Now this is just one data point. And the purpose here is certainly not to poo-poo the idea that MPC/2PC could someday be practical for image classification at scale. My point here is simply that, at present, doing this sort of classification efficiently (and privately) remains firmly in the domain of “hard research problems to be solved”, and will probably continue to be there for at least several more years. Nobody should bank on using this technology anytime soon. So client-side classification seems to be off the table for the near future.
But let’s imagine it does become efficient. There’s one more question we need to consider.
Are (private) scanning systems subject to abuse?
As I noted above, I’ve made an effort here to dodge the ethical and policy questions that surround client-side CSAI scanning technologies. I’ve done this not because I back the idea, but because these are complicated questions — and I don’t really feel qualified to answer them.
Still, I can’t help but be concerned about two things. First, that today’s CSAI scanning infrastructure represents perhaps the most powerful and ubiquitous surveillance technology ever to be deployed by a democratic society. And secondly, that the providers who implement this technology are so dependent on secrecy.
This raises the following question. Even if we accept that everyone involved today has only the best intentions, how can we possibly make sure that everyone stays honest?
Unfortunately, simple multi-party computation techniques, no matter how sophisticated, don’t really answer this question.
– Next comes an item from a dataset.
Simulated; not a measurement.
{"formula": "La2RhSi2", "space_group": "C2/m", "property": "orbital make-up of the electronic states", "method": {"name": "r²SCAN, with Löwdin's projections of the states", "program": "our DFT code", "known_error": "In our tests on 61 crystals, our DFT code and VASP agreed within 0.05 eV on a centre and 1 point on a share nine times in ten, but another choice of orbitals often changes a share by 10 to 60% of itself, and typically moves a centre by 0.1 eV, or by 0.3 for an early metal's d and 0.7 for a metal's p."}, "notes": ["Our DFT code projects the states on free atoms' orbitals, made orthogonal by Löwdin's method, and our own script averages over energy, so counts and shares are approximate.", "A shell's centre is the mean energy of the middle 80% of its filled states, over all its element's atoms, and its marks are the means around their 10% and 90% points. Its count includes its share of the bonds, so a formally empty shell has one too.", "Energies are from the Fermi level, and states are counted down to −12 eV, or −17 for La 5d and Si 3p. A shell may have gaps between its marks, so its centre is a mean and needn't be a level. Weight in a distant band can pull a mark far out, and the centre too.", "Densities of states are of both spins, and are converged to about 5%, except beside narrow peaks and in dips. Those at the Fermi level are averaged over about 0.1 eV, so beside a steep edge they take in its tail.", "The rest of the states lies in shells that aren't named, such as most elements' outer s, or in no orbital, as between the atoms. Most metals' empty p shells aren't projected on, so their neighbours' counts and shares take in part of that weight.", "The d shell of La is wide enough to take in part of the neighbours' states, so its weight in the filled states and at the Fermi level can be too high.", "The f shell of La is empty in the free atom, so its count is mixed in from other states, and its weight in the filled states and at the Fermi level depends much on the projection."], "structure": {"cell": {"a": 11.211, "b": 4.256, "c": 11.078, "beta": 117.79}, "sites": [["La", "4i", 0.1058, 0, 0.397], ["La", "4i", 0.2884, 0, 0.8566], ["Rh", "4i", 0.4518, 0, 0.193], ["Si", "4i", 0.0376, 0, 0.9154], ["Si", "4i", 0.3984, 0, 0.3884]], "relaxed_in": "r²SCAN", "starting_structure": "a calculated one from the Alexandria database"}, "values": {"filled_shells": {"La 5d": {"electrons_per_atom": 2.1, "centre_eV": -2.27, "lower_mark_eV": -6.6, "upper_mark_eV": -0.3}, "La 4f": {"electrons_per_atom": 0.2, "centre_eV": -1.6, "lower_mark_eV": -4.3, "upper_mark_eV": -0.2}, "Rh 4d": {"electrons_per_atom": 8.3, "centre_eV": -2.54, "lower_mark_eV": -3.9, "upper_mark_eV": -1.1}, "Si 3p": {"electrons_per_atom": 2.9, "centre_eV": -2.44, "lower_mark_eV": -5.3, "upper_mark_eV": -0.6}}, "states_at_the_fermi_level_per_eV_per_atom": 0.79, "mean_states_per_eV_per_atom_in_ranges_from_the_fermi_level": {"−1.5 to 0 eV": 0.75, "−0.3 to 0 eV": 0.64, "0 to 0.3 eV": 0.56, "0 to 1.5 eV": 0.65}, "shares_at_the_fermi_level_percent": {"La 5d": 43, "Si 3p": 28, "Rh 4d": 15, "La 4f": 5, "the rest": 9}, "states_at_the_fermi_level_per_eV_per_atom_of_its_element": {"La 5d": 0.84, "La 4f": 0.096, "Rh 4d": 0.61, "Si 3p": 0.55}}, "ground_state": {"method": "r²SCAN", "program": "our DFT code", "energy_above_hull_meV_per_atom": 39, "magnetic_order": "none"}, "notes_on_the_results": {"notes": ["Within 1.5 eV of the Fermi level the density of states, per eV and atom and averaged over about 0.1 eV, is highest (1.04) at −1.40 eV. It stays above half of that from −1.73 to −0.43 eV, which reaches beyond those 1.5 eV. Within 1.5 eV of the Fermi level it is lowest (0.42) at +1.35 eV."]}, "run_times": {"this_property": ["Our DFT code, r²SCAN single point with density of states (10 atoms, 9×9×9 k-mesh, 17×17×17 k-mesh for the density of states): 1.9 min on 16 vCPUs (AMD EPYC)."]}}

If you don’t trust the provider, and the provider chooses the (hidden) algorithm, then all the cryptography in the world won’t save you.
Abuse of a CSAI scanning system might range from outsider attacks by parties who generate CSAI that simply collides with non-CSAI content; to insider attacks that alter the database to surveil specific content. These concerns reach fever pitch if you imaginea corrupt government or agency forcing providers to alter their algorithms to abuse this capability. While that last possibility seems like a long shot in this country today, it’s not out of bounds for the whole world. And systems designed for surveillance should contemplate their own misuse.
Which means that, ultimately, these systems will need some mechanism to ensure that service providers are being honest. Right now I don’t quite know how to do this. But someone will have to figure it out, long before these systems can be put into practice.
* Most descriptions of MPC assume that the function (algorithm) to be computed is known to both parties, and only the inputs (data) is secret. Of course, this can be generalized to secret algorithms simply by specifying the algorithm as a piece of data, and computing an algorithm that interprets and executes that algorithm. In practice, this type of “general computation” is likely to be pretty costly, however, and so there would be a huge benefit to avoiding it.
** It’s possible that this cost could be somewhat amortized across many images, though it’s not immediately obvious to me that this works for all of the techniques.
*** Photo hashing might or might not feasible to implement using MPC/2PC. The relatively limited information about PhotoDNA describes is as including a number of extremely complex image manipulation phases, followed by a calculation that occurs on subregions of the image. Some sub-portions of this operation might be easy to move into an MPC system, while others could be left “in the clear” for the client to compute on its own. Unfortunately, it’s difficult to know which portions of the algorithm the designers would be willing to reveal, which is why I can’t really speculate on the complexity of such a system.